Work to be completed
Write out all the material verbatim, line by line.

Stored data
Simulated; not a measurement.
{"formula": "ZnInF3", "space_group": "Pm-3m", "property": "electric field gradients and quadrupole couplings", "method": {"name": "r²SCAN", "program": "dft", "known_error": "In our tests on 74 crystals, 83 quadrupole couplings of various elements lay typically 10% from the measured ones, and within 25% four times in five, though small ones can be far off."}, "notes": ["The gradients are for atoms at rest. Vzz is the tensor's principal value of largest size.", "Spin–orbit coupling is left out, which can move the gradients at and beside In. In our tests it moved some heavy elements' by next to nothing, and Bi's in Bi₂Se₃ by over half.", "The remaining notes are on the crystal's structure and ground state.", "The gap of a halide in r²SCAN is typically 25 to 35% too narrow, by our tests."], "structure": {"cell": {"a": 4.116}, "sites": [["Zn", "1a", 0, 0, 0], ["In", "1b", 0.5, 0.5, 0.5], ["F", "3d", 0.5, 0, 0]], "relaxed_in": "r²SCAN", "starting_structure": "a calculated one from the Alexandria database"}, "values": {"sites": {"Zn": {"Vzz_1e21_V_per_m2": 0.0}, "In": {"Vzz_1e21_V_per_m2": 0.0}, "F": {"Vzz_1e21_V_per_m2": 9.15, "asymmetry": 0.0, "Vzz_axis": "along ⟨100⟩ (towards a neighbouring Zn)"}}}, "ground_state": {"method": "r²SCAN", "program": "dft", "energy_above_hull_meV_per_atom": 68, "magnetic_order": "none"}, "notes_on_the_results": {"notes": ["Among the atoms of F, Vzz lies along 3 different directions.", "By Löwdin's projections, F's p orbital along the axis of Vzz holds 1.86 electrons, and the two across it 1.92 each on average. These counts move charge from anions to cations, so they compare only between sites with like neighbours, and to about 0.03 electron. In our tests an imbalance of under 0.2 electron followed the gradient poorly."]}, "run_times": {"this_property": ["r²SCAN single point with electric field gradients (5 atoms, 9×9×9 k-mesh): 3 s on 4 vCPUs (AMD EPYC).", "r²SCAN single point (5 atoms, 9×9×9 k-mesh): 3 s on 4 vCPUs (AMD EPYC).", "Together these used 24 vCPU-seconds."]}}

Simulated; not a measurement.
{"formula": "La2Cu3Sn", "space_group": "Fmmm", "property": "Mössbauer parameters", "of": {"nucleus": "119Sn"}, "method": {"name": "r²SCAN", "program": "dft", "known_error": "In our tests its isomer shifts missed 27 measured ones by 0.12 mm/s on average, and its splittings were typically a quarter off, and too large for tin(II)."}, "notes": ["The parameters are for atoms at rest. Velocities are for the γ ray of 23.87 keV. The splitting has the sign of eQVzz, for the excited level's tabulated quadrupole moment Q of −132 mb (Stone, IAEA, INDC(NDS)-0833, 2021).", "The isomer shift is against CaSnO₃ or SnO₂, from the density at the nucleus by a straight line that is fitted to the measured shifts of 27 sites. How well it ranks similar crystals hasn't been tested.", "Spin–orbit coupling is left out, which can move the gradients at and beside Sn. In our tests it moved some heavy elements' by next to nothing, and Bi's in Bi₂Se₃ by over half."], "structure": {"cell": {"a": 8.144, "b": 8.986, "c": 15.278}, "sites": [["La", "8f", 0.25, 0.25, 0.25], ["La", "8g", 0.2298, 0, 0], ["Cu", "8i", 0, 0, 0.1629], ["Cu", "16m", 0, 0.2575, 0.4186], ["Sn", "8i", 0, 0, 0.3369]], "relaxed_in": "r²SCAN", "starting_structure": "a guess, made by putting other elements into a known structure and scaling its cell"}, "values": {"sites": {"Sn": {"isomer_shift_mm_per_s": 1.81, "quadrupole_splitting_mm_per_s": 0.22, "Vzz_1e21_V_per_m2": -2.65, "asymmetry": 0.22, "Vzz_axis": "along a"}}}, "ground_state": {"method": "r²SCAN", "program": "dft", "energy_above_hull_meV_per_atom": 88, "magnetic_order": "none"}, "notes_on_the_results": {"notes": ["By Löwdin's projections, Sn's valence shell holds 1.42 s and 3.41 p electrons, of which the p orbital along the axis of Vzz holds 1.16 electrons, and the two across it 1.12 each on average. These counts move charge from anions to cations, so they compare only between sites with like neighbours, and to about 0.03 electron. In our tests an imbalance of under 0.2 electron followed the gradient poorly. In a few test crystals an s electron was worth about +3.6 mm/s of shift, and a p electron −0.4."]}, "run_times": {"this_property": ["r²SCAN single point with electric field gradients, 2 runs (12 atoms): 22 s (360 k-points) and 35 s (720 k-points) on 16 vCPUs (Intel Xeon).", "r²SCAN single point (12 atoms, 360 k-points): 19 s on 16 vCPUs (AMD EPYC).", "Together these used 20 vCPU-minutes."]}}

Solution
Simulated; not a measurement.
{"formula": "ZnInF3", "space_group": "Pm-3m", "property": "electric field gradients and quadrupole couplings", "method": {"name": "r²SCAN", "program": "dft", "known_error": "In our tests on 74 crystals, 83 quadrupole couplings of various elements lay typically 10% from the measured ones, and within 25% four times in five, though small ones can be far off."}, "notes": ["The gradients are for atoms at rest. Vzz is the tensor's principal value of largest size.", "Spin–orbit coupling is left out, which can move the gradients at and beside In. In our tests it moved some heavy elements' by next to nothing, and Bi's in Bi₂Se₃ by over half.", "The remaining notes are on the crystal's structure and ground state.", "The gap of a halide in r²SCAN is typically 25 to 35% too narrow, by our tests."], "structure": {"cell": {"a": 4.116}, "sites": [["Zn", "1a", 0, 0, 0], ["In", "1b", 0.5, 0.5, 0.5], ["F", "3d", 0.5, 0, 0]], "relaxed_in": "r²SCAN", "starting_structure": "a calculated one from the Alexandria database"}, "values": {"sites": {"Zn": {"Vzz_1e21_V_per_m2": 0.0}, "In": {"Vzz_1e21_V_per_m2": 0.0}, "F": {"Vzz_1e21_V_per_m2": 9.15, "asymmetry": 0.0, "Vzz_axis": "along ⟨100⟩ (towards a neighbouring Zn)"}}}, "ground_state": {"method": "r²SCAN", "program": "dft", "energy_above_hull_meV_per_atom": 68, "magnetic_order": "none"}, "notes_on_the_results": {"notes": ["Among the atoms of F, Vzz lies along 3 different directions.", "By Löwdin's projections, F's p orbital along the axis of Vzz holds 1.86 electrons, and the two across it 1.92 each on average. These counts move charge from anions to cations, so they compare only between sites with like neighbours, and to about 0.03 electron. In our tests an imbalance of under 0.2 electron followed the gradient poorly."]}, "run_times": {"this_property": ["r²SCAN single point with electric field gradients (5 atoms, 9×9×9 k-mesh): 3 s on 4 vCPUs (AMD EPYC).", "r²SCAN single point (5 atoms, 9×9×9 k-mesh): 3 s on 4 vCPUs (AMD EPYC).", "Together these used 24 vCPU-seconds."]}}

Simulated; not a measurement.
{"formula": "La2Cu3Sn", "space_group": "Fmmm", "property": "Mössbauer parameters", "of": {"nucleus": "119Sn"}, "method": {"name": "r²SCAN", "program": "dft", "known_error": "In our tests its isomer shifts missed 27 measured ones by 0.12 mm/s on average, and its splittings were typically a quarter off, and too large for tin(II)."}, "notes": ["The parameters are for atoms at rest. Velocities are for the γ ray of 23.87 keV. The splitting has the sign of eQVzz, for the excited level's tabulated quadrupole moment Q of −132 mb (Stone, IAEA, INDC(NDS)-0833, 2021).", "The isomer shift is against CaSnO₃ or SnO₂, from the density at the nucleus by a straight line that is fitted to the measured shifts of 27 sites. How well it ranks similar crystals hasn't been tested.", "Spin–orbit coupling is left out, which can move the gradients at and beside Sn. In our tests it moved some heavy elements' by next to nothing, and Bi's in Bi₂Se₃ by over half."], "structure": {"cell": {"a": 8.144, "b": 8.986, "c": 15.278}, "sites": [["La", "8f", 0.25, 0.25, 0.25], ["La", "8g", 0.2298, 0, 0], ["Cu", "8i", 0, 0, 0.1629], ["Cu", "16m", 0, 0.2575, 0.4186], ["Sn", "8i", 0, 0, 0.3369]], "relaxed_in": "r²SCAN", "starting_structure": "a guess, made by putting other elements into a known structure and scaling its cell"}, "values": {"sites": {"Sn": {"isomer_shift_mm_per_s": 1.81, "quadrupole_splitting_mm_per_s": 0.22, "Vzz_1e21_V_per_m2": -2.65, "asymmetry": 0.22, "Vzz_axis": "along a"}}}, "ground_state": {"method": "r²SCAN", "program": "dft", "energy_above_hull_meV_per_atom": 88, "magnetic_order": "none"}, "notes_on_the_results": {"notes": ["By Löwdin's projections, Sn's valence shell holds 1.42 s and 3.41 p electrons, of which the p orbital along the axis of Vzz holds 1.16 electrons, and the two across it 1.12 each on average. These counts move charge from anions to cations, so they compare only between sites with like neighbours, and to about 0.03 electron. In our tests an imbalance of under 0.2 electron followed the gradient poorly. In a few test crystals an s electron was worth about +3.6 mm/s of shift, and a p electron −0.4."]}, "run_times": {"this_property": ["r²SCAN single point with electric field gradients, 2 runs (12 atoms): 22 s (360 k-points) and 35 s (720 k-points) on 16 vCPUs (Intel Xeon).", "r²SCAN single point (12 atoms, 360 k-points): 19 s on 16 vCPUs (AMD EPYC).", "Together these used 20 vCPU-minutes."]}}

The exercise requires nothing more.